WHAT YOU ARE ASKED TO DO:
Check these statements against the account of Carolina. For each one, answer yes if it agrees with the account or no if it does not, and quote the words that decide it.
1. Sir Sebastian Cabot was a native of Bristol.
2. The French Protestant colony was destroyed by the English.
3. Eight hundred English landed at Cape Fear on the 29th of May, 1664.

SELECTED TEXT:
An Account of Carolina and the Bahama Islands.

Of Carolina.

Carolina was first discovered by Sir Sebastian Cabot, a Native of Bristol, in the Reign of King Henry the Seventh about the Year 1500; but the Settling of it being neglected by the English, a Colony of French Protestants, by the Encouragement of Gaspar Coligni Admiral of that Kingdom, were transported thither, and named the Place of their first Settlement Arx Carolina, in honour of their Prince, Charles IX. King of France; but in a short time after, that Colony was by the Spaniards cut off and destroyed, and no other Attempt made by any European Power to resettle it, till the 29th of May, 1664, when Eight hundred English landed at Cape Fear, and took Possession of the Country, and in the Year 1670 King Charles II in pursuance of his Claim by Virtue of the Discovery, granted it to certain noble Persons, with extraordinary Privileges, as appears by the Patent of that King unto George Duke of Albermarle, Edward Earl of Clarendon, William Earl of Craven, John Lord Berkley, Anthony Lord Ashley, Sir George Cartwright, Sir William Berkley, and Sir John Collinton, Baronet, who were thereby created true and absolute Lords and Proprietors of the Province of Carolina, to hold the same in Capite of the Crown of England, to them, their Heirs, and Assigns, for ever.


Of the Air of Carolina.

PROVIDED DATA:
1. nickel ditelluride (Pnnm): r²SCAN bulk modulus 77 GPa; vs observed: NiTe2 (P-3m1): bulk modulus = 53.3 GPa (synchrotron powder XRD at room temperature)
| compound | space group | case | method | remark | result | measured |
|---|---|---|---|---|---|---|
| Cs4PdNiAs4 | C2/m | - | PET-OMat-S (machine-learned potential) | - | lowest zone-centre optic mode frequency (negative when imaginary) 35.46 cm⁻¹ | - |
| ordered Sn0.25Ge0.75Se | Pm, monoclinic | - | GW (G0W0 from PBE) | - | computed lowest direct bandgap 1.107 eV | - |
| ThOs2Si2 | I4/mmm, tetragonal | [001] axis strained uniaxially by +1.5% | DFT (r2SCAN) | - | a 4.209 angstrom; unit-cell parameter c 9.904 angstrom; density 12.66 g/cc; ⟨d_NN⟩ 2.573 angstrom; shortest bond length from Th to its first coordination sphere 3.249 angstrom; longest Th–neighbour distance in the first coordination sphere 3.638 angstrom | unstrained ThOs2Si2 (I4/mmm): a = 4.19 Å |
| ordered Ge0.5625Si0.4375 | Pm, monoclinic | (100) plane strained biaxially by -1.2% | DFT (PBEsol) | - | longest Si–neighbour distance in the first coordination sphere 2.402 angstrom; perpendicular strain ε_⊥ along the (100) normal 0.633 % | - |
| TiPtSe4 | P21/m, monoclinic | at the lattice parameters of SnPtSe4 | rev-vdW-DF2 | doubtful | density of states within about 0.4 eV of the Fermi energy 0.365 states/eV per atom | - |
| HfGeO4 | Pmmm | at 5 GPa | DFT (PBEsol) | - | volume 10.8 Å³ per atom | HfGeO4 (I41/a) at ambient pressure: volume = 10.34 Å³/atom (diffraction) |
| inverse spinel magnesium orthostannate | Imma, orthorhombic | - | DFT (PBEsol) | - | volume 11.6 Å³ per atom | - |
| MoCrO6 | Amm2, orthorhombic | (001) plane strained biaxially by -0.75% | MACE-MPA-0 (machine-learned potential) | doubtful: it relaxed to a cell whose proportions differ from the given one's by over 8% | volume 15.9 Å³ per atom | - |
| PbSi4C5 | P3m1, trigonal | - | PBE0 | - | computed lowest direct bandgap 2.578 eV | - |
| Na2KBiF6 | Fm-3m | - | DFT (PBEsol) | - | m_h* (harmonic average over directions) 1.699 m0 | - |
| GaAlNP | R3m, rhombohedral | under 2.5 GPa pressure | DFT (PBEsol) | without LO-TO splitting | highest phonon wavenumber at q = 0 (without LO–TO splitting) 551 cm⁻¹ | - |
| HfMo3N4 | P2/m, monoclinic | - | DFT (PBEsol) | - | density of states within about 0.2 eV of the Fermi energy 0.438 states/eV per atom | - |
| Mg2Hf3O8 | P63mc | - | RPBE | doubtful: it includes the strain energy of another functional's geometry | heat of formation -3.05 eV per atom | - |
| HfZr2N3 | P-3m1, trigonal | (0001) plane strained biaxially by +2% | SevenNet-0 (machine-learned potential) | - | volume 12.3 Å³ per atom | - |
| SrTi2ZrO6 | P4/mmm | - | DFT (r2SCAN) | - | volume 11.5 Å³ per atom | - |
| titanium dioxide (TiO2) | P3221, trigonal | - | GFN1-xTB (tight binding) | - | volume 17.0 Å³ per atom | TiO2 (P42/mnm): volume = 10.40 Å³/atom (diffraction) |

EXERCISE RESPONSE:
1. Yes: "Sir Sebastian Cabot, a Native of Bristol".
2. No: "that Colony was by the Spaniards cut off and destroyed".
3. Yes: "the 29th of May, 1664, when Eight hundred English landed at Cape Fear".